This issue primarily involves the right of a child within our society to have the reasonable expectation, other things being equal, of the care and affection of both a mother and a father.

The amendment deals with ART services. ART services are defined to mean services using technology to assist in non-coital fertilisation.

The main forms of ART include in vitro fertilisation (IVF), artificial insemination, gamete, zygote and embryo transfers.

IVF involves a range of procedures aimed at achieving pregnancy where there are issues of infertility. IVF actually means that ova are fertilised outside of a woman's body to allow the fertilised ova (embryos) to be implanted at some later stage.

Artificial insemination involves the transferral of sperm into the reproductive tract of a woman to achieve pregnancy. Fertilisation occurs within the woman's body.

Artificial insemination is used to achieve pregnancy in women who are fertile, but do not have male partners and who do not wish to become pregnant by traditional coital means; by couples where the male partner is infertile (donor insemination); and in some cases where the woman may not be classified as “infertile” in the strict sense but nevertheless has been unable to become pregnant by coital means.

Artificial insemination is by far the most commonly used procedure by single and lesbian women to achieve pregnancy in the absence of female infertility.

IVF is generally only utilised by single and lesbian women if pregnancy has not been able to be achieved through artificial insemination.

The Bill will commence upon Royal Assent.

When the Bill commences, any provisions of the Victorian and South Australian Acts that have previously been ruled inconsistent with the Sex Discrimination Act and which are no longer inconsistent with that Act will revive. The amendment will also ensure the validity of the existing Western Australian legislation to the extent that it is not inconsistent with the Sex Discrimination Act as amended.
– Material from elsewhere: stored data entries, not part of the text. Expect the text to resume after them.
Co1 Ge1 Pt1 [F-43m], on the lattice of RhPtGe by optB86b-vdW → density of states within about 0.2 eV of the Fermi level 0.692 states/eV per atom, mean Fermi velocity 4.326 10⁵ m/s, largest spin moment on one atom 0.000 μB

Task: estimate the r2SCAN meta-GGA result for the LaSi/Si (001) interface, with segregated Sn.
Answer: areal energy density of the interface 0.51 J/m2

Q: What does r2SCAN meta-GGA give for YPt2 on AlGaN2(000-1)?
A: The areal energy density of the interface is 1.38 J/m2.

Task: estimate the r2SCAN meta-GGA result for a-ZrO2 covered by Fe3Zr (remark: a learned potential made the glass).
Answer: separated-electrode WF 3.457 eV and rigid work of separation 3.429 J/m2

Q: What does r2SCAN+rVV10 give for the tetragonal CdSnP2 (101)/tetragonal CuInSe2 (101) interface, coincidence cell 2 (remark: this method missed its lab check)?
A: The valence band offset of the film with respect to the substrate is -0.03 eV and the conduction band offset of the film with respect to the substrate is 0.79 eV.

Computed values

According to PBEsol ΔSCF on r2SCAN+rVV10 geometries, a C atom (in C9H23Al2O2; bonded to 3 H and C; one of 4 alike) of the adsorbed product of the step O-SiMe3* + [AlMe2(OiPr)]2 → O-Al2Me3(OiPr)2* + SiMe4 (earlier: SiMe3(NMe2) binds at O-H and loses NMe2 as HNMe2) on α-cristobalite SiO2 (101) with silanol number α_OH = 4.9 nm⁻² (single silanols) (θ = 0.61 nm⁻²) (remark: its lab check passed, but had no case like this; the product may have lower forms) has a core-level C 1s binding energy (from the vacuum level of the adsorbate-free surface, calibrated to one measured line) of 290.33 eV.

ScMnFeGe2 [I-4m2] by r²SCAN -> magnetic moment per atom 1.03 μB/atom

monoclinic AlGaO$_3$ (Cm) | DFT (PBEsol) | calculated band gap 3.11 eV [experiment: AlGaO3 (alloy, R-3c): band gap = 6.45 eV (film, XPS energy-loss onset)]
tetragonal NiPtGe$_2$ (P4mm) | DFT (PBEsol) | calculated band gap 0.00 eV
Ti3Nb2N5 (Immm), (001) surface, 7.6 Å film | LDA (VWN) | calculated band gap 0.00 eV
trigonal ordered Cd$_{0.5}$Zn$_{0.5}$Se(11$\bar{2}$0) (P3m1), 6.2-Å-thick slab | HSE06@PBE | calculated band gap 2.84 eV [experiment: bulk Cd0.5Zn0.5Se (alloy, F-43m): band gap = 2.1 eV (experimental value quoted from Adachi's 2009 compilation)]
monoclinic ordered GeS$_{0.5}$Se$_{0.5}$ (P2$_1$/m) | HSE06@PBE | calculated band gap 1.66 eV [experiment: GeS0.5Se0.5 (alloy, Pnma): band gap = 1.28 eV (optical absorption)]
B1 AlN | vdW-DF-cx | calculated band gap 4.62 eV [experiment: AlN (phase not stated): band gap = 5.9 eV (298 K, listed as indirect)]
trigonal Mg$_3$I$_5$Cl (P31m) | DFT (LDA) | calculated band gap 3.41 eV
rhombohedral Cu$_3$InO$_2$(0001) (R$\bar{3}$m), 13.0-Å-thick slab | PBE+D3 | calculated band gap 0.25 eV
rock-salt SnTe | DFT (r2SCAN) (remark: doubtful: the gap is so narrow that the bands may be crossed or inverted) | calculated band gap 0.13 eV [experiment: band gap = 0.3 eV (0 K)]
1T-PtSSe, two-dimensional crystal, N = 2 layers | DFT (LDA) | calculated band gap 0.29 eV
La4Hf3TiO14 (R-3m) | HSEsol | calculated band gap 4.96 eV
Cs5AgSe2S (Cm) | HSE06+D3(BJ) | calculated band gap 1.66 eV
tetragonal ScLiO$_2$(001) (P4$_1$2$_1$2), 6.6-Å-thick slab | hybrid DFT (HSE06) | calculated band gap 4.51 eV
rock-salt NaF(001), 9.0-Å-thick slab | HSE06@PBE | calculated band gap 7.83 eV [experiment: bulk NaF (Fm-3m): band gap = 11.5 eV]
beta-TaNO(010) (P2$_1$/c), 5.0-Å-thick slab | BLYP | calculated band gap 0.73 eV [experiment: bulk TaNO (P21/c): band gap = 2.5 eV]
orthorhombic BaF2 (Pnma) | HSE06@PBE | calculated band gap 9.35 eV [experiment: BaF2 (Fm-3m): band gap = 10.59 eV]
orthorhombic Sb$_2$SeSI$_2$ (Pmc2$_1$) | hybrid DFT (HSE06) | calculated band gap 1.91 eV
Tl6Al5GaS3Se9 (P31m) | r²SCAN+D3(BJ) | calculated band gap 0.93 eV
Bi2Sb2SeTe5 (Pm), sheet, 1 layer | PBE+D3(BJ) | calculated band gap 0.84 eV
tetragonal HfO$_2$(100) (P4$_2$/nmc), 7.1-Å-thick slab | PBE0@PBE | calculated band gap 6.17 eV [experiment: bulk HfO2 (phase not stated): band gap = 5.8 eV]
tetragonal Hf$_3$C$_2$N(001) (I4/mmm), 20.6-Å-thick slab | WC | calculated band gap 0.00 eV
Nb2AsP (Pc), (010) surface, 14.3 Å film | r²SCAN+D3(BJ)-ATM (remark: doubtful: the gap is so narrow that the bands may be crossed or inverted) | calculated band gap 0.13 eV
rhombohedral ordered Ge$_{0.75}$Si$_{0.25}$ (R3m) | HSE06@PBE | calculated band gap 0.93 eV
tetragonal Cd$_3$Be$_2$S$_4$Te(100) (I$\bar{4}$m2), 5.8-Å-thick slab | DFT (PBEsol) | calculated band gap 0.00 eV
TiSi (Cmmm), (010) surface, 12.4 Å film | PBE+rVV10L | calculated band gap 0.00 eV [experiment: bulk TiSi (Pnma): band gap = 0 eV (metallic, no gap)]
CdZn3SeS2Te (Pmm2) | DFT (r2SCAN) | calculated band gap 1.27 eV
CsGaS2-mC16 (C2/c) | hybrid DFT (HSE06) | calculated band gap 4.11 eV
ZrTa2C3 (P-3m1), (11-20) surface, 9.6 Å film | DFT (r2SCAN) | calculated band gap 0.00 eV
trigonal ordered Sc$_{0.5}$In$_{0.5}$N(11$\bar{2}$0) (P3m1), 5.3-Å-thick slab | HSEsol | calculated band gap 1.88 eV
rhombohedral InTlLi$_5$(11$\bar{2}$0) (R3m), 4.6-Å-thick slab | WC | calculated band gap 0.00 eV
cubic ordered K$_{0.75}$Rb$_{0.25}$CdCl$_3$ (Im$\bar{3}$m) | DFT (PBE) | calculated band gap 1.78 eV
trigonal TaWTiC$_3$(11$\bar{2}$0) (P3m1), 9.2-Å-thick slab | DFT (PBE) | calculated band gap 0.00 eV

However, the Bill will not preserve State or Territory laws to the extent that they prescribe a required length of cohabitation before a person can access ART services as this is inconsistent with the definition of “de facto spouse” in the Sex Discrimination Act.

If a State or Territory chooses not to legislate in this area, the Sex Discrimination Act will continue to apply.

The Government is acting to ensure that States and Territories have the power to enact legislation to limit the availability of assisted reproductive technologies to married women and those living in a defacto relationship with a male partner.

In doing so the Government is doing its part to protect the rights of children to have the reasonable expectation, other things being equal, of the care and protection of both their mother and father.

Debate (on motion by Senator Denman) adjourned.